> PROBLEM REQUIREMENTS
In the AIG news report below, what percentage stake does the government hold in the insurer?

[[ PAGE EXTRACT open ]]

SAN FRANCISCO (MarketWatch) -- American International Group Chief Executive Edward Liddy said Tuesday that he's been given no assurances that the government's 78.9% stake in the troubled insurance giant will ever change.
Liddy was responding to a shareholder who suggested during the company's annual meeting that a lower government stake could increase the value of the business. As AIG makes progress in its overall re-organization, a lower government stake might be discussed, Liddy added.
AIG /quotes/comstock/13*!aig/quotes/nls/aig (AIG 1.16, -0.17, -12.78%) is more stable than it was a few months ago, Liddy said earlier in the meeting.
Shareholders defeated a proposal to increase the number of AIG common shares, according to an early count at the meeting.
The insurer had proposed to increase the number of authorized shares of common stock from 5,000,000,000 to 9,225,000,000. The extra stock would have been helpful to AIG if the company decided to defer interest payments on junior subordinated debentures. It would also have helped AIG raise capital or swap debt for equity.

[[ PAGE EXTRACT closed ]]
[[ ENTRIES SUPPLIED open ]]

First-principles data

Sc4Zn3Si (R-3m), (10-10) surface, 5.4 Å film by PBEsol → density of states within about 0.2 eV of the Fermi level 1.042 states/eV per atom
MgNi6In5 (C2/m) by r²SCAN → lattice constant a 13.84 Å, lattice constant b 6.195 Å, lattice constant c 4.384 Å, density 8.837 g/cm³, mean distance to the nearest neighbour 2.653 Å, β of the conventional cell 108.1 °
Ni₄Cu₃Al intermetallic (Pmm2), Al-site Hg (Hg_Al), substituted fraction x = 1/4 by SevenNet-l3i5 (machine-learned potential) → substitution energy 2.11 eV
Hf₄Zr₃Ti intermetallic (Pmn2₁), Zr-site Nb (Nb_Zr) (site 1 of 2), substituted fraction x = 1/12 by r²SCAN → density of states within about 0.4 eV of the Fermi level 0.987 states/eV per atom
Al₂AsIn₂PSb₂ (Amm2) by OFR2 → formation energy -0.28 eV/atom
zirconium tin telluride (ZrSnTe₄) (P2/m), 2D form, 1-layer by HSE06+D3(BJ) (remark: doubtful) → density of states within about 0.2 eV of the Fermi level 0.191 states/eV per atom
GeInS₃ (P3̄1m), 2D form, 1-layer by HSE06+D3 → computed band gap 2.74 eV
CoFe intermetallic (Pm3̄m), (110) slab, 9.9 Å thin film by LDA (VWN) → computed band gap 0.00 eV [measured: bulk CoFe (phase not stated): band gap = 0 eV (metallic, no gap)]
NbRh₂Cu intermetallic (P4/mmm), Cu-site Pd (Pd_Cu), substituted fraction x = 1/8 by HISS → density of states within about 0.4 eV of the Fermi level 0.153 states/eV per atom
Li₂N₁₂NaNb₃Sc₆ (Fmm2) by PBEsol → volume 10.9 Å³/atom
W₂Ir₃Zn intermetallic (P4/mmm), Zn-site Cd (Cd_Zn), substituted fraction x = 1/4 by PET-MAD-S 1.6 (machine-learned potential) → substitution energy 1.02 eV
Fr2MnCl4 (I4/mmm) by HSE06 → computed widest gap near the Fermi level 5.032 eV, computed gap between filled and empty levels 5.032 eV, largest spin moment on one atom 4.604 μB
francium copper sulfide (FrCu₃S₂) (P3̄m1), neutral interstitial Cu (Cuᵢ), 36-atom supercell by r2SCAN+D3(BJ)-ATM → net spin moment of the cell 1 μB, largest spin moment on one atom 0.152 μB
Pd4P (I41/a) by PBEsol (remark: without LO-TO splitting) → highest zone-center phonon 352 cm-1
Hg3S2Te (Cc) by PBEsol → volume 28.3 Å³/atom
scandium zirconium iron germanide (ScZrFeGe₂) (C2/m) by PBEsol → formation energy -0.76 eV/atom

Simulation summary

According to PET-MAD-S 1.6 (machine-learned potential), Sr3MoO6 (C2/m) has a volume of 14.8 Å³/atom.
According to MACE-MPA-0 (machine-learned potential), Mg2CuO2Cl2 (I4/mmm) has a lowest optical phonon at the zone centre (negative if imaginary) of -125.8 cm⁻¹.
At the AM05 level, tetragonal WO3 (P4/nmm) (+1.5% shear strain between [001] and [100]) shows an energy relative to the unstrained cell of 0.591 meV/atom and a shear stress of 0.896 GPa.
At the GGA-PBEsol level, CdPb4S3Se2 (I4/mmm) shows an electron effective mass of 0.27 m_e.
At the GGA-PBEsol level, InBAs2 (R3m) shows a density of states within about 0.2 eV of the Fermi level of 0.137 states/eV per atom.
At the GGA-PBEsol level, CuIn5S4Se4 (P-42m) (remark: without LO-TO splitting) shows a highest zone-center phonon of 346 cm-1.
According to MVS, TiVInC (P63mc) has a density of states within about 0.2 eV of the Fermi level of 0.586 states/eV per atom.
At the GGA-PBEsol level, Hf4NiSb (P4/mcc) shows a volume of 19.6 Å³/atom.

First-principles data

| formula | symmetry | theory | formation energy [eV per atom] |
|---|---|---|---|
| TiMoN2 | P63/mmc, hexagonal | DFT-r2SCAN | -1.05 |
| SrInRuO5 | C2/m, monoclinic | DFT-r2SCAN | -1.87 |
| CuMg2InSe4 | Cm | r²SCAN+rVV10 | -0.96 |
| Cr5CoGa2 | P4/mmm, tetragonal | DFT-r2SCAN | -0.05 |
| TiCF7 | P1, triclinic | r²SCAN+U+rVV10 | -2.80 |
| NiWSiO6 | Pna21, orthorhombic | r²SCAN+U | -2.25 |
| SnNb2Se4 | P-3m1, trigonal | r²SCAN+rVV10 | -0.82 |
| Sm4EuNi3C | P21/m | DFT-r2SCAN | -0.20 |
| HfMoCl8 | P2, monoclinic | r²SCAN+U+rVV10 | -1.56 |
| CaZr5C3 | P21/m, monoclinic | DFT-r2SCAN | -0.68 |
| Ga7C | P21/c, monoclinic | DFT-r2SCAN | 0.06 |
| bismuth monobromide | P-3m1, trigonal | optB86b-vdW | -0.22 |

DFT results

At the DFT-PBE level, Ca1 Cr1 N2 in P4/nmm, tetragonal shows a density of 4.00 g/cm3, a decomposition energy ΔE<sub>d</sub> (compound minus competing phases) of 104 meV atom⁻¹, a cohesive energy of 4.92 eV/atom and a density of states at the Fermi energy of 0.24 per eV per atom.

Task: estimate the EAM (force field) result for Pt2AuPd5 [I4/mmm].
Answer: polycrystalline shear modulus in the Voigt-Reuss-Hill approximation 53.65 GPa, VRH Young's modulus 149.1 GPa, elastic tensor component C11 319.4 GPa, elastic tensor component C12 162.5 GPa, elastic tensor component C13 201.3 GPa and elastic tensor component C33 261.5 GPa

Q: What does MACE-MPA-0 (machine-learned potential) give for Hf2Rh2Au [P4/mbm]?
A: The formation energy per atom is -0.78 eV per atom.

Q: What does MS-PBEl give for Sc3Ru2PdIn3 [P-62m] (remark: doubtful: it includes the strain energy of another functional's geometry)?
A: The formation energy per atom is -0.51 eV per atom.

Q: What does HSE12 give for ZnCd4Se2Te3 [Cm]?
A: The calculated band gap is 1.51 eV.

Q: What does r2SCAN give for a neutral W antisite on the Ir site in IrWO5 [Amm2] (28-atom cell)?
A: The electronic density of states near the Fermi level (within about 0.4 eV) is 0.312 states/eV per atom.

Q: What does r2SCAN give for the (100) facet of lithium chloride (LiCl) [P4_2/mnm] (13.1 Å film)?
A: The ionisation energy is 7.88 eV.

Q: What does mBEEF give for a neutral Cd vacancy (site 3 of 3) in MgCd3Hg4Te8 [Pm] (32-atom cell, from the pure elements) (remark: doubtful: it includes the strain energy of another functional's geometry)?
A: The ΔEf is 2.68 eV.

Q: What does r2SCAN give for Cl incorporated on the F sublattice (3-fold site) in β-Na2ThF6 (1 in 18)?
A: The ΔE_sub is 2.30 eV.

Simulation summary

Within PBE, the (010) surface plane of GeSi2N4 (space group #11) (5.9 Å thin film) is found to have an ionization potential (IP) of 6.21 eV.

Calculated properties

Task: estimate the r²SCAN+rVV10 result for the reaction O-H* + HfI4 → O-HfI3* + HI on amorphous Al2O3 with 7.2 OH per nm² (1.11 nm² cell) (remark: this method missed its lab check on barriers; a higher saddle may lie on the way; a lower path may exist; includes a surface proton's move; one patch of a glass that a learned potential made; other bonds change too; the slab has a lower form).
Answer: activation barrier relative to the adsorbed state 0.89 eV

Task: estimate the rev-vdW-DF2 result for solid Zr2(acac)2(OiPr)6 (molecular crystal, SG P-1, 1 f.u./primitive cell) (remark: the volume may be wrong, to judge by measurements).
Answer: ρ 1.368 g/cm³ and lowest optical phonon frequency at Γ 8 cm-1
SevenNet-0 (machine-learned potential) predicts that YScO3 (R32) has a wavenumber of the lowest-lying optical phonon at the Brillouin zone centre (negative if imaginary) of 152.7 1/cm.

TPSS predicts that TaSi4C5 (R3m) has a density of states within about 0.2 eV of the Fermi energy of 0.263 states/eV per atom.

GGA-PBEsol gives ZnN2H4Te (P21) a conduction-band effective mass of 0.42 m₀.

GGA-PBE predicts that BeLaMn12 (Fm-3c) has a magnetic moment of 0.00 μB per atom.

r2SCAN meta-GGA gives Na4CuPdF8 (P-1) (+2.4% biaxial strain in the (001) plane) a length of lattice vector a of 3.368 Å, a length of lattice vector b of 5.880 Å, a lattice parameter c of 9.087 Å, a mass density of 3.832 g cm⁻³, an average nearest-neighbor distance ⟨dNN⟩ of 2.045 Å and a shortest F–neighbor distance in the first coordination shell of 1.888 Å.

r2SCAN meta-GGA gives ZrSnO4 (Pnc2) (on the lattice of TiSnO4) a theoretical bandgap energy of 4.40 eV.

MACE-MPA-0 (machine-learned potential) gives CSiO4 (C2221) a G_Hill of 61.81 GPa and a Young's modulus (Voigt–Reuss–Hill average) of 134.0 GPa.

MACE-MPA-0 (machine-learned potential) gives CuZn4 (C2/m) a G_Hill of 32.73 GPa and a Young's modulus (Voigt–Reuss–Hill average) of 86.43 GPa.

GFN1-xTB (tight binding) gives a sheet of WMoSe4 (remark: without LO-TO splitting) a highest-frequency Γ mode without LO–TO splitting of 308 1/cm.

GGA-PBEsol predicts that Ag3Cu3Sn2 (Pm) (-3% biaxial strain parallel to (001)) has a density of states within about 0.2 eV of the Fermi energy of 0.269 states/eV per atom, an energy relative to the unstrained structure of 13.09 meV/atom and an average in-plane stress (tensile positive) of -3.374 GPa.

GGA-PBEsol predicts that CeAuSn (P63mc) has a length of lattice vector a of 4.734 Å, a lattice parameter c of 7.403 Å, a mass density of 10.54 g cm⁻³, an average nearest-neighbor distance ⟨dNN⟩ of 2.892 Å, a shortest Ce–neighbor distance in the first coordination shell of 3.058 Å and a longest Ce–X distance (X = first-shell neighbor) of 3.701 Å. In the lab, CeAuSn (P63mc) shows a = 4.727, c = 7.716 Å (diffraction).

WC gives a two-dimensional (2D) nanosheet of HgGeBr6 a theoretical bandgap energy of 1.45 eV.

{"formula": "Ba2SnGe", "sg": "Amm2", "case": "+1.5% biaxial strain in the (001) plane", "xc": "DFT (r2SCAN)", "longest distance from Ge to its first shell of neighbours [Å]": 2.846, "strain normal to the (001) plane [%]": -0.998}
{"formula": "Pt4BP", "sg": "P4/mmm", "xc": "mBEEF", "theoretical band gap [eV]": 0.00}
{"formula": "Ru2CuAl3", "sg": "No. 65", "xc": "SevenNet-l3i5 (machine-learned potential)", "lowest optical phonon at the zone centre (negative if imaginary) [cm⁻¹]": 116.9}
{"formula": "V3CrB8", "sg": "No. 191", "xc": "DFT (PBEsol)", "volume [Å³ per atom]": 7.6}
{"formula": "Ir4Sb4TeSe3", "sg": "R3", "xc": "hybrid DFT (HSE06)", "lattice constant a [Å]": 8.873, "lattice constant c [Å]": 10.74, "density [g/cm³]": 11.02, "mean distance to the nearest neighbour [Å]": 2.582, "mean distance from Ir to its 6 nearest neighbours [Å]": 2.596}
{"formula": "BaNi", "sg": "No. 194", "xc": "DFT (PBEsol)", "volume [Å³ per atom]": 25.7}
{"formula": "ordered AgInSe0.5S1.5", "sg": "No. 5", "case": "(001)-plane biaxial strain: +0.5%", "xc": "SevenNet-l3i5 (machine-learned potential)", "remark": "without LO-TO splitting", "top optical phonon [cm⁻¹]": 287}
{"formula": "KBiZr2O6", "sg": "P4mm", "xc": "DFT (r2SCAN)", "energy of formation [eV per atom]": -2.81}
{"formula": "BiAlF6", "sg": "No. 148", "xc": "SevenNet-l3i5 (machine-learned potential)", "energy of formation [eV per atom]": -3.03}
{"formula": "CaLa2InN", "sg": "No. 123", "xc": "PET-MAD-S 1.6 (machine-learned potential)", "highest zone-centre vibration of the computed cell [cm⁻¹]": 354.5}
{"formula": "CaMn2P2", "sg": "No. 11", "xc": "DFT (r2SCAN)", "remark": "doubtful", "energy of formation [eV per atom]": -0.79}
{"formula": "ScSbO4", "sg": "No. 14", "xc": "DFT (PBEsol)", "bulk modulus [GPa]": 184}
Calculated properties

[AM05] monoclinic ZrTi2Nb6(010) slab in C2/m, monoclinic, t_film = 9.2 Å: work function = 3.8 eV
[DFT-PBEsol] HfCoSi in Pnma, (001) surface, 3.5 Å film: work function = 3.7 eV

silicon vacancy (V_Si) near the interface of SiO2 with (001)-oriented Si0.75Ge0.25 coherently strained to silicon, 3.3 Å into the Si0.75Ge0.25 from interface 2, at a site bonded to 1 Ge + 3 Si | DFT (r2SCAN) (remark: one site in one model; one charge is only metastable; the defect moves or rebonds away from this site; a nearby site is lower; a lower state of another sort isn't counted; not converged with the cell's size; the same calculation in HSE06 missed its lab check) | E(+2/0) − EV, with EV of Si0.75Ge0.25 -0.16 eV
DFT results

[DFT-PBEsol] Mg2Zn2STe3 (Pmm2): reciprocal of the direction-averaged inverse hole effective mass = 0.477 mₑ
[DFT-PBEsol] HfWO5 (C2), +3.6% biaxial strain in the (100) plane, other dimensions held (remark: doubtful): reciprocal of the direction-averaged inverse hole effective mass = 2.855 mₑ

First-principles data

Crystal, Symmetry, Theory, Shortest phase-matching SHG output wavelength [nm], Optical anisotropy Δn (1064 nm)
Na2MgSiO4, Pc, "crystal optics for second-harmonic generation (r2SCAN's bands, shifted to HSE06's gap)", 674, 0.010
Rb2KZrOF5, I4mm, "crystal optics for second-harmonic generation (r2SCAN's bands, shifted to HSE06's gap)", 338, 0.040
Cs2K2TiO4, I-42m, "crystal optics for second-harmonic generation (r2SCAN+rVV10's bands, shifted to HSE06's gap)", 352, 0.057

[[ ENTRIES SUPPLIED closed ]]

> EXERCISE RESULT
78.9%